*** Opening Document excerpt ***

Deep Learning with Audio Thread

Can contribute some stuff for scene recognition, underwater snapping shrimp. This is a very common underwater sound in tropical waters.

Has anybody played around with VGGish? It’s an audio embedding model trained on Google AudioSet (huge compilation of youtube audios). It’s a pretrained model that reduces each second of audio to a vector of 128 values that can be used as features for training.

I tried on ESC50 and got 62.25% accuracy (with no data aug) resnets get 67% but we’ve gotten as high as 88.75% with densenets+mixup. I want to try more with data augmentation, and also to see if I can get mixup working on the embeddings.

Here’s a notebook if anyone is interested in trying out vggish embeddings. Ignore the first few parts, they pull in data v2 style. Also ignore this branch of audio v2, it’s just a bunch of messy experiments with various audio stuff (ROCKET, vggish, raw audio training)

*** Closing Document excerpt ***

__Exercise__.
Decide whether each of these statements agrees with the thread on deep learning with audio, answering yes or no and quoting the words that settle it.
1. VGGish turns each second of audio into a vector of 256 values.
2. The 62.25% accuracy on ESC50 was obtained without data augmentation.
3. Underwater snapping shrimp are a rare sound in tropical waters.

*** Opening Data provided ***

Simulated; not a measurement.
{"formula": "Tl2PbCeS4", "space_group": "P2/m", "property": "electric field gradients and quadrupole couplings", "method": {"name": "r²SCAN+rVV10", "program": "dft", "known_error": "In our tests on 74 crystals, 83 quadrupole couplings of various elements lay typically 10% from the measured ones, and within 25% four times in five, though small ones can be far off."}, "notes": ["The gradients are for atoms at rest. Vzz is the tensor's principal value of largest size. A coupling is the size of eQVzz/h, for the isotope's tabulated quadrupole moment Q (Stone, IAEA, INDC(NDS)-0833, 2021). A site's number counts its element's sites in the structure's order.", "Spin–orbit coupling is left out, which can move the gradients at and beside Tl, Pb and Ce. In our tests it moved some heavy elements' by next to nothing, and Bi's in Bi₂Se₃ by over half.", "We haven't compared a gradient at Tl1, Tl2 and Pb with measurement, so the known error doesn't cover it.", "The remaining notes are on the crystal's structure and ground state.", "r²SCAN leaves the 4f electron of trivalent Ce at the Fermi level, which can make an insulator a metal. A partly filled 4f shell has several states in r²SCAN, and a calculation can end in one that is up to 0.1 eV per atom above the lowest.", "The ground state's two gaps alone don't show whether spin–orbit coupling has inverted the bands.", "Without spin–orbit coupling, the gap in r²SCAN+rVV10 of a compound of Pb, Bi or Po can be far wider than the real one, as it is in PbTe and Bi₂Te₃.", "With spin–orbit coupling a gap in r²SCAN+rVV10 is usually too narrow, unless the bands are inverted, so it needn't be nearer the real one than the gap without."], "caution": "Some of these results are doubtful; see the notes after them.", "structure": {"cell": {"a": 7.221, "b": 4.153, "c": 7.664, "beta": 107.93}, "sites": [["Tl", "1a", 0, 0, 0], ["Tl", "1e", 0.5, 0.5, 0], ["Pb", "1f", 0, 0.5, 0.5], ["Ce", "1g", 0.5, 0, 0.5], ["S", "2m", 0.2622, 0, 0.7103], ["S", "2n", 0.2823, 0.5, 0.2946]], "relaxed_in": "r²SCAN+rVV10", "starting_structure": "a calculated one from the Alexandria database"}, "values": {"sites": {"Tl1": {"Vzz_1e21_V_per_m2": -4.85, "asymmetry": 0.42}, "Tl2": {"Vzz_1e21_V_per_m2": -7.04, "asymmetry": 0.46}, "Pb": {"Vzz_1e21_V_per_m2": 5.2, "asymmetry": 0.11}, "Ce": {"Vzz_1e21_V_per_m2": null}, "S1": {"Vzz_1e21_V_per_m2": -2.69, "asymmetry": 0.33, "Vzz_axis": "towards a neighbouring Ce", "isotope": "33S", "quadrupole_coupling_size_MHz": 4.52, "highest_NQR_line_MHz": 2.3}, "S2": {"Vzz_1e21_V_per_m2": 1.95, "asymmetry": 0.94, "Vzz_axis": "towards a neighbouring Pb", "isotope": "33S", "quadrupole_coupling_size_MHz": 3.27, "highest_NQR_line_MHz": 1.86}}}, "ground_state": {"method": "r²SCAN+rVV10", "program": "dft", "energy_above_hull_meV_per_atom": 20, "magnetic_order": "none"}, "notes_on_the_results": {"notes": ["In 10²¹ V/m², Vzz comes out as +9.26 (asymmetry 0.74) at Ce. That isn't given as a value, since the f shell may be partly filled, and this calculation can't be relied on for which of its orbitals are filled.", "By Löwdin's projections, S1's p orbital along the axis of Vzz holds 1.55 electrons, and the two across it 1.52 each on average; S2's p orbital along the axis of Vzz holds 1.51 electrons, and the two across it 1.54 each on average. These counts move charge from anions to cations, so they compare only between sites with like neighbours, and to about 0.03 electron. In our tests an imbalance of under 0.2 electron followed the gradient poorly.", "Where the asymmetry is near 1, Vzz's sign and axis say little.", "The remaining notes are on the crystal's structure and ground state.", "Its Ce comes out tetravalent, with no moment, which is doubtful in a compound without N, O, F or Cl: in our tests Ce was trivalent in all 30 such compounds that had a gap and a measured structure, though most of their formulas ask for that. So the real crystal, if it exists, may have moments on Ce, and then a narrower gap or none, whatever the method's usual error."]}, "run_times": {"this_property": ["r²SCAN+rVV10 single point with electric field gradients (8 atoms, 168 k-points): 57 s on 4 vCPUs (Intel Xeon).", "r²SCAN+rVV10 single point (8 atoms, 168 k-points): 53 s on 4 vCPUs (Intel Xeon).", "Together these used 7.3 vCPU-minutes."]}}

*** Closing Data provided ***

__Solution to the problem__.
1. No: "reduces each second of audio to a vector of 128 values"
2. Yes: "I tried on ESC50 and got 62.25% accuracy (with no data aug)"
3. No: "This is a very common underwater sound in tropical waters."